When asked where she sees herself in five years, she said, “That’s one of the things I’m hoping to get out of this experience—where I can have the most value. Is it being an in-house attorney at a company, like the attorneys I’m working with currently? Is it working at a firm where I might get exposure to multiple different companies but I can focus more on one area of law? And then there’s the policy side, which I’m also interested in, more from a government perspective.

 

“Right now I’m really just open and absorbing everything and wanting to meet with and hear about different attorneys and their practices and experience. There are so many different paths to choose, and I want to learn about all the options.”

 

IP Fellow Matthew Walker, until he came to Santa Clara Law this semester, was a design engineer at Raytheon working on night-vision goggles and satellite cameras. He grew up in Elko, Nevada, started his academic career at Penn State with a B.S. in physics, and followed that up with a master’s in electrical engineering from the University of Southern California.

 

As soon as he was accepted at Santa Clara Law, he started working with the High Tech Law Institute. “They were able to get me a series of interviews at different law firms,” Walker said. “So they were actually looking to fill positions like the one I’m in now [full-time at Morgan, Lewis and Bockius], which is called a technical specialist.
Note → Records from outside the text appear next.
Predictions of a model fitted to DFT for possibly hypothetical materials (not first-principles results).

| crystal | space group | system | functional | remark | result |
|---|---|---|---|---|---|
| Pd₂Hg₃ | I4/mmm, No. 139 | - | ML-r2SCAN+rVV10 | - | magnetization M 0.000 μB/atom |
| YbNiGe₂ | Immm, No. 71 | - | ML-r2SCAN | - | ρ0λ along the best axis 12.8 ×10⁻¹⁶ Ω m² |
| Ba4Li4As3P3 | C2/m | - | ML-r2SCAN+rVV10 | - | vibrational free energy at 1000 K -393 meV atom⁻¹ |
| Li₆La₂Y₆TeS₁₄ | P6₃mc, No. 186 | - | ML-r2SCAN | - | vibrational free energy at 50 K 38.0 meV atom⁻¹ |
| CaSO4 | P21/c | - | ML-r2SCAN | - | vibrational free energy at 200 K 80.4 meV atom⁻¹ |
| Ag₂Se | Cmcm, No. 63 | - | ML-r2SCAN | - | Debye characteristic temperature 146 K |
| TiZn4NiIr4 | P63/mmc | - | ML-r2SCAN | - | charge-current spin polarization Pj 9 % |
| CrF5 | Pbcm | - | ML-r2SCAN+U+rVV10 and HSE06 | - | ionic contribution to the dielectric constant 2.44 |
| Au₂AgSn | P4/mmm, No. 123 | - | ML-r2SCAN | - | 550 nm reflectance 72.1 % |
| Ir₁₁Si₅ | Amm2, No. 38 | - | ML-r2SCAN | - | Young's modulus E 300 GPa |
| La3Mg3Ir2Fe | P-62m | - | ML-r2SCAN | - | average speed of sound 2.18 km s⁻¹ |
| Ba₃Fe₂S₈ | Iba2, No. 45 | - | ML-r2SCAN+U | - | largest local spin moment inside an integration sphere 3.08 μB |
| BiB3S6 | R-3m | interstitial H | ML-DD-RSH-CAM | further charges may be stable | trap depth Ec − Et (0/1+) 0.83 eV |
| Y₃Zn₃ReGe₄ | C2/m, No. 12 | - | ML-r2SCAN | - | ρλ along the worst axis 48.5 ×10⁻¹⁶ Ω m² |
| TaF₆Au₅ | Cmmm, No. 65 | - | ML-r2SCAN | - | ratio of absorption cross-section to particle volume for a small sphere suspended in water at wavelengths of 400 to 700 nm 27.2 μm²/μm³ |
| Hg₃SbS₄Cl | P6₃mc, No. 186 | calculated at 300 K | ML-r2SCAN+rVV10 | - | median free path of the heat carriers 16.0 nm |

Task: estimate the ML-r2SCAN with HSE06 band edges result for TaSi<sub>2</sub> on top of β-Ga<sub>2</sub>O<sub>3</sub>(-201) (remark: this method failed a lab check).
Answer: E<sub>c</sub> − E<sub>F</sub> at the interface -0.01 eV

Approximate values from a learned model for materials that may not exist:

ML-DFT (r2SCAN) predicts that CaMg3SiN4 (I41/a) has an electronic dielectric constant of 4.63.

These patent law firms rely on technical specialists to help them interpret patents in various technical fields.”

 

His shift to the legal side grew out of his work designing image sensors. “One thing that I learned at Raytheon is that—when you work for a government contractor, in particular—in design there’s a lot of waiting around for other people to finish something. It frustrated me. You know, a design cycle is two weeks of doing design and three months of waiting for other things to happen. So I decided to shift to law because I thought it would be more productive, where I can make a bigger impact. In the military sphere, I worked with IP lawyers several times relating to licensing and patenting, so I had a general idea of what an IP lawyer did.”

 

Walker and Otuteye both say they chose Santa Clara Law partly for its high national ranking in IP law, and the school chose them to help define that excellence, both as new students and IP Fellows.